Growth in premiums will be below the market’s potential operating capacity, the report said. Nonetheless, Iran remains a somewhat rapidly growing market which, by regional standards, is quite large.
The relative size of the non-life segment compared to its life counterpart means that it will be the key source of growth in overall premiums, it said. “Thus identifying compulsory motorists’ third party insurance (CMPTL) and health insurance as by far the dominant lines.
As such, much of the driving force behind Iran’s insurance market in 2015 and beyond will lie with these sub-sectors.
Bimeh Iran
The report identified a number of strengths among Iran’s insurers. Bimeh Iran, the largest state-owned company, has considerable scale, the report said. “As one of the largest insures in the Middle East, it would rank as medium-large in most countries. Moreover, the sector has shown remarkable resilience to continued economic sanctions. However, the alleviation of sanctions would provide a welcome boost to the overall sector.”
At present the local reinsurance market is dominated by Bimeh Iran and the lack of competition has pushed up the cost of outward reinsurance, the report said. As such, companies are forgoing large portions of their gross premiums, which will in turn suppress profitability.
Opening up the market to foreign reinsurers, through the alleviation of western sanctions, would do much to boost the sector.

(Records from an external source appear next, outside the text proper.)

Si 7.823 3.863 15.906
Si 3.803 11.434 15.894
Si 11.435 11.491 15.925
Si 3.823 3.985 16.078
Si 9.564 8.207 16.883
Si 5.842 10.669 16.892
Si 1.867 7.85 17.081
Si 5.643 8.147 17.058
Si 5.903 3.632 17.243
Si 9.365 11.106 17.172
Si 9.743 4.39 17.319
Si 1.815 4.626 17.322
Si 1.825 11.087 17.257
O 9.27 0.987 18.005
N 1.707 6.287 18.008
N 1.915 9.431 17.966
N 9.094 9.565 18.019
N 6.094 2.165 18.273
H 10.071 3.335 18.301
Si 9.769 6.553 18.436
O 5.305 7.224 18.408
O 1.511 3.483 18.474
N 1.931 0.635 18.596
N 6.314 4.657 18.628
Si 6.158 0.469 18.73
N 8.246 7.119 19.034
Si 1.728 2.184 19.411
Si 5.489 5.938 19.409
Si 8.286 8.807 19.444
Si 8.841 1.424 19.503
Si 6.644 3.234 19.531
N 11.028 7.024 19.595
N 4.854 11.177 19.584
Si 3.319 0.32 19.704
Si 1.119 6.534 19.665
Si 1.665 9.441 19.684
N 7.491 0.439 19.879
H 7.889 6.63 19.852
O 6.806 9.348 19.896
N 3.371 2.022 19.961
N 8.233 2.971 20.019
N 4.094 5.101 19.987
O 0.08 9.642 19.987
N 2.107 7.888 20.319
O 10.121 1.114 20.447
N 2.529 10.616 20.616
Si 4.107 3.382 20.666
Si 10.86 8.377 20.675
Si 5.501 9.967 20.727
N 1.322 5.289 20.765
O 6.274 6.43 20.801
N 0.797 2.468 20.911
O 5.698 3.094 20.859
N 9.235 8.73 20.886
Si 2.983 5.439 21.232
N 4.712 8.544 21.398
Si 7.48 0.283 21.598
Si 10.851 2.024 21.579
Si 8.43 3.183 21.749
O 10.04 3.441 21.814
Si 1.315 3.88 21.768
Si 3.065 8.09 21.8
N 3.032 3.846 21.87
N 6.004 11.087 21.979
Si 5.888 7.409 22.064
O 0.009 8.162 22.13
H 7.669 4.332 22.222
Si 2.441 10.743 22.295
N 8.669 10.879 22.309
Si 8.681 9.198 22.421
N 8.067 1.662 22.542
N 3.024 6.543 22.51
N 7.15 8.428 22.688
O 3.62 11.663 22.831
O 1.084 11.36 22.865
N 2.599 9.217 22.982
Si 5.164 0.283 23.24
N 10.786 1.367 23.186
Si 9.23 0.55 23.404
N 5.169 1.996 23.388
H 6.037 2.515 23.395
N 0.781 4.228 23.438
N 5.353 6.356 23.425
H 6.75 8.839 23.532
Si 11.13 8.063 23.692
O 7.936 6.082 23.822
N 9.749 9.075 23.834
Si 0.81 1.028 23.9
N 10.544 6.491 23.883
N 2.186 2.076 23.963
Si 3.756 5.934 23.977
Si 3.861 2.551 24.292
N 3.491 4.266 24.435
Si 11.3 5.101 24.41
Si 1.881 3.633 24.641
Si 6.517 6.051 24.572
Si 2.208 9.347 24.635
Si 9.201 6.031 24.78
N 0.878 8.215 24.826
N 5.566 11.343 24.833
N 9.812 4.409 25.02
Si 9.215 10.212 25.027
H 1.802 10.685 24.97
H 5.496 10.374 25.117
O 6.553 4.568 25.256
N 3.194 6.746 25.405
O 0.484 0.717 25.473
O 6.404 7.249 25.677
O 3.478 9.272 25.715
O 7.964 9.419 25.808
N 0.618 5.55 25.879
Si 1.494 6.981 25.86
N 4.098 1.998 25.964
Si 5.412 0.916 26.121
O 8.878 6.864 26.147
O 10.243 10.537 26.248
N 9.666 1.695 26.276
N 6.746 2.014 26.288
N 1.619 3.242 26.322
Si 9.782 3.421 26.371
Si 7.669 7.943 26.432
Si 10.87 0.466 26.539
Si 6.747 3.703 26.595
Si 3.547 7.923 26.628
Si 8.179 1.68 27.125
Si 2.925 2.421 27.129
Si 0.79 4.429 27.231
N 8.331 3.545 27.425
N 1.978 7.674 27.374
O 5.456 11.622 27.526
N 10.76 3.962 27.649
O 5.818 4.428 27.65
H 10.001 8.227 27.628
O 4.687 8.002 27.738
O 2.37 1.022 27.798
O 7.297 7.983 28.009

The same is true of increased access to global capital markets as well as foreign investment in the sector, which would help drive innovation.
Future Challenges
Looking ahead to 2015, the report said it expects cautious rapprochement between the west and Iran to bring about gradual improvement to the sector, as Tehran and the P5+1 have set a September 24 deadline to reach a comprehensive deal on Iran’s nuclear energy program.
However, the report underlined that long-term challenges will continue to curtail growth, ensuring that the market operates below its capacity. An opaque regulatory system, heavy government intervention and a lack of public awareness of the benefits of many insurance solutions show little signs of improving over the forecast period. As such, the report forecast that growth will mainly be driven by an increase in the volume of policyholders and an overall stimulation of economic growth. As such it is unlikely that the market breakdown for each sub-sector will change greatly. The same can be said for the market’s competitive landscape, with Bimeh Iran likely to maintain its dominant position, in part because the government views it as a strategic asset.
Nevertheless, the report forecasts that premiums should rise strongly in the non-life segment, since it accounts for about 90% of all business written in the insurance sector. Higher prices/rates for motor vehicle and health insurance, along with an improved economic environment, will be the main drivers of the expansion. In the life segment, promotion of short-tail products should ensure that premiums grow rapidly, albeit from a very low base. If the macroeconomic environment stabilizes, it envisages year on year growth in the segment to consistently exceed 12% in local currency from 2015.
However, the report asserted that an improvement in future retention ratios (i.e net written premiums relative to gross premiums) will depend on market liberalization and the ability of local insurers to access global reinsurance markets, which in turn will necessitate some alleviation of sanctions. While some progress in this area is possible, it does not envisage retention ratios to rise substantially. As such, net premiums should rise broadly in line with gross premiums.